Limitations on how far one can travel in the universe

Your question can be translated into "if right now we would send a powerful omnidirectional light pulse from earth into space, would there be galaxies that never see this light pulse?"

The answer is "yes". Due to the accelerated expansion of the universe, as described by the lambda-CDM model, only galaxies currently less than about 16 billion light years (the difference between the cosmological event horizon and the current distance to the particle horizon) away from us will at some time observe the light pulse.

A nice visual representation of this can be found in figure 1 of this publication.

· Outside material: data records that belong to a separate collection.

First-principles data

Q: What does r²SCAN give for NaAlB14 (space group Imma)?
A: The closest B–B contact distance is 1.75 Å, the nearest-neighbour Al–B distance is 2.08 Å and the nearest-neighbour Na–B distance is 2.51 Å.

Task: estimate the r²SCAN result for Y3NiPdCuAl3 (space group P-6, #174).
Answer: nearest-neighbour Ni–Al distance 2.56 Å, nearest-neighbour Cu–Al distance 2.78 Å, nearest-neighbour Pd–Al distance 2.79 Å and nearest-neighbour Y–Ni distance 2.87 Å

Task: estimate the r²SCAN result for YPtAl11 (space group C2/m).
Answer: closest Al–Al contact distance 2.59 Å, nearest-neighbour Pt–Al distance 2.59 Å and nearest-neighbour Y–Al distance 3.26 Å

Task: estimate the r²SCAN result for La2H4S (space group R-3m, #166).
Answer: nearest-neighbour La–H distance 2.33 Å and nearest-neighbour H–S distance 3.00 Å

Task: estimate the r²SCAN result for La2RuGa2Ge4 (space group I4/mmm, #139).
Answer: nearest-neighbour Ru–Ge distance 2.53 Å, nearest-neighbour Ru–Ga distance 2.55 Å and nearest-neighbour La–Ge distance 3.18 Å

Q: What does r²SCAN give for scheelite ErVO4?
A: The nearest-neighbour V–O distance is 1.72 Å and the nearest-neighbour Er–O distance is 2.32 Å.

Q: What does r²SCAN give for CrCoPt6 (space group P4/mmm, #123)?
A: The nearest-neighbour Co–Pt distance is 2.73 Å, the closest Pt–Pt contact distance is 2.73 Å and the nearest-neighbour Cr–Pt distance is 2.74 Å.

Q: What does r²SCAN give for Ti2Mn2C3 (space group C2/m, #12)?
A: The nearest-neighbour Mn–C distance is 1.99 Å and the nearest-neighbour Ti–C distance is 2.09 Å.

Task: estimate the r²SCAN+rVV10 result for NaAgCd2Cl6 (space group C2/c, #15).
Answer: nearest-neighbour Cd–Cl distance 2.43 Å, nearest-neighbour Ag–Cl distance 2.67 Å and nearest-neighbour Na–Cl distance 2.75 Å

Q: What does r²SCAN give for Y3Ni8Al (space group R3m, #160)?
A: The closest Ni–Ni contact distance is 2.42 Å, the nearest-neighbour Ni–Al distance is 2.72 Å and the nearest-neighbour Y–Ni distance is 2.78 Å.

Q: What does r²SCAN give for Na6UO6 (space group R-3, #148)?
A: The nearest-neighbour U–O distance is 2.11 Å and the nearest-neighbour Na–O distance is 2.29 Å.

Q: What does r²SCAN give for CuAu12Zn3 (space group P4/mmm)?
A: The closest Au–Au contact distance is 2.83 Å, the nearest-neighbour Cu–Au distance is 2.83 Å and the nearest-neighbour Au–Zn distance is 2.84 Å.

Task: estimate the r²SCAN result for CaMg3Ge2 (space group C2/m).
Answer: closest Ge–Ge contact distance 2.58 Å, nearest-neighbour Mg–Ge distance 2.69 Å and nearest-neighbour Ca–Ge distance 3.14 Å

Task: estimate the r²SCAN result for ZrTi2Cu (space group Immm).
Answer: nearest-neighbour Ti–Cu distance 2.68 Å and nearest-neighbour Zr–Cu distance 2.79 Å

Q: What does r²SCAN give for Ca3Al2Ge3 (space group Cmcm, #63)?
A: The nearest-neighbour Al–Ge distance is 2.57 Å and the nearest-neighbour Ca–Ge distance is 2.91 Å.

Q: What does r²SCAN+U give for Na2MnCr2O6 (space group C2/m, #12)?
A: The nearest-neighbour Mn–O distance is 1.91 Å, the nearest-neighbour Cr–O distance is 1.99 Å and the nearest-neighbour Na–O distance is 2.36 Å.

Q: What does r²SCAN give for Fe4Co (space group Fmmm, #69)?
A: The nearest-neighbour Fe–Co distance is 2.44 Å and the closest Fe–Fe contact distance is 2.47 Å.

Task: estimate the r²SCAN result for Nb5Al2Sb (space group I4/mcm, #140).
Answer: closest Al–Al contact distance 2.54 Å, nearest-neighbour Nb–Al distance 2.67 Å and nearest-neighbour Nb–Sb distance 2.84 Å

Task: estimate the r²SCAN result for BaCaAg3 (space group Cmcm, #63).
Answer: closest Ag–Ag contact distance 2.80 Å, nearest-neighbour Ca–Ag distance 3.13 Å and nearest-neighbour Ba–Ag distance 3.48 Å

Task: estimate the r²SCAN result for NiIr5 (space group Cm, #8).
Answer: closest Ir–Ir contact distance 2.64 Å and nearest-neighbour Ni–Ir distance 2.65 Å

Task: estimate the r²SCAN result for Ag6InSb (space group P4/mmm, #123).
Answer: closest Ag–Ag contact distance 2.96 Å, nearest-neighbour Ag–In distance 2.96 Å and nearest-neighbour Ag–Sb distance 2.97 Å

Task: estimate the r²SCAN result for Sc11Rh4Ga9 (space group Cmmm, #65).
Answer: nearest-neighbour Sc–Rh distance 2.57 Å, nearest-neighbour Rh–Ga distance 2.72 Å and nearest-neighbour Sc–Ga distance 2.89 Å

Q: What does r²SCAN give for Ti3Pt2Ga3 (space group P-62m, #189)?
A: The nearest-neighbour Ti–Pt distance is 2.66 Å and the nearest-neighbour Ti–Ga distance is 2.79 Å.

Q: What does r²SCAN give for Li2LaAlH8 (space group P-1, #2)?
A: The nearest-neighbour Al–H distance is 1.69 Å, the nearest-neighbour Li–H distance is 1.81 Å and the nearest-neighbour La–H distance is 2.39 Å.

The short answer is yes, there are often parts of the universe an observer can never reach due to expansion. Here are some details:

You're absolutely right that curved spacetime is involved in this question. First let me state an obvious point. Even in flat spacetime, there are always events a given observer cannot reach. Namely, if a bomb sits 1 meter away from you and it is set to explode in $10^{-15}$ seconds (in your initial reference frame), you can't reach it because the speed of light is too slow. The event is said to be outside of your causal future.

However, you can still reach the location where the bomb was sitting before it exploded. It can be done in arbitrarily little time on your clock by moving arbitrarily close to $c$. That is (roughly) the sense in which special relativity allows you to "reach any place in the universe" in arbitrarily small proper time.

In curved spacetime (which describes the expanding universe) a new problem arises. Consider the bomb example discussed above. We'd like to know if you can reach "the location where the bomb sat" in a small amount of proper time. However, this "location" is not a well-defined concept in GR. In completely general spacetimes, the best you can say is that you can't reach events that are outside of your causal future (like the unexploded bomb).

The good news is that in the special case of cosmology there is a notion of the location where the bomb sat. The idea is to imagine that the universe is full of galaxies and to say that two events occur at the same (comoving) location if they are close to the same galaxy. The fact is that in many cosmological solutions, there will be galaxies that follow a path through spacetime that is outside of your causal future. You can never reach them (you may be able to see them though).

An example: our universe is becoming closer and closer to an exponentially expanding universe. In that case, there is a certain distance (16 Glyr for us) such that any observer farther than that away can never reach you. You can think of this as being because the expansion is too fast for the observer to get back to earth.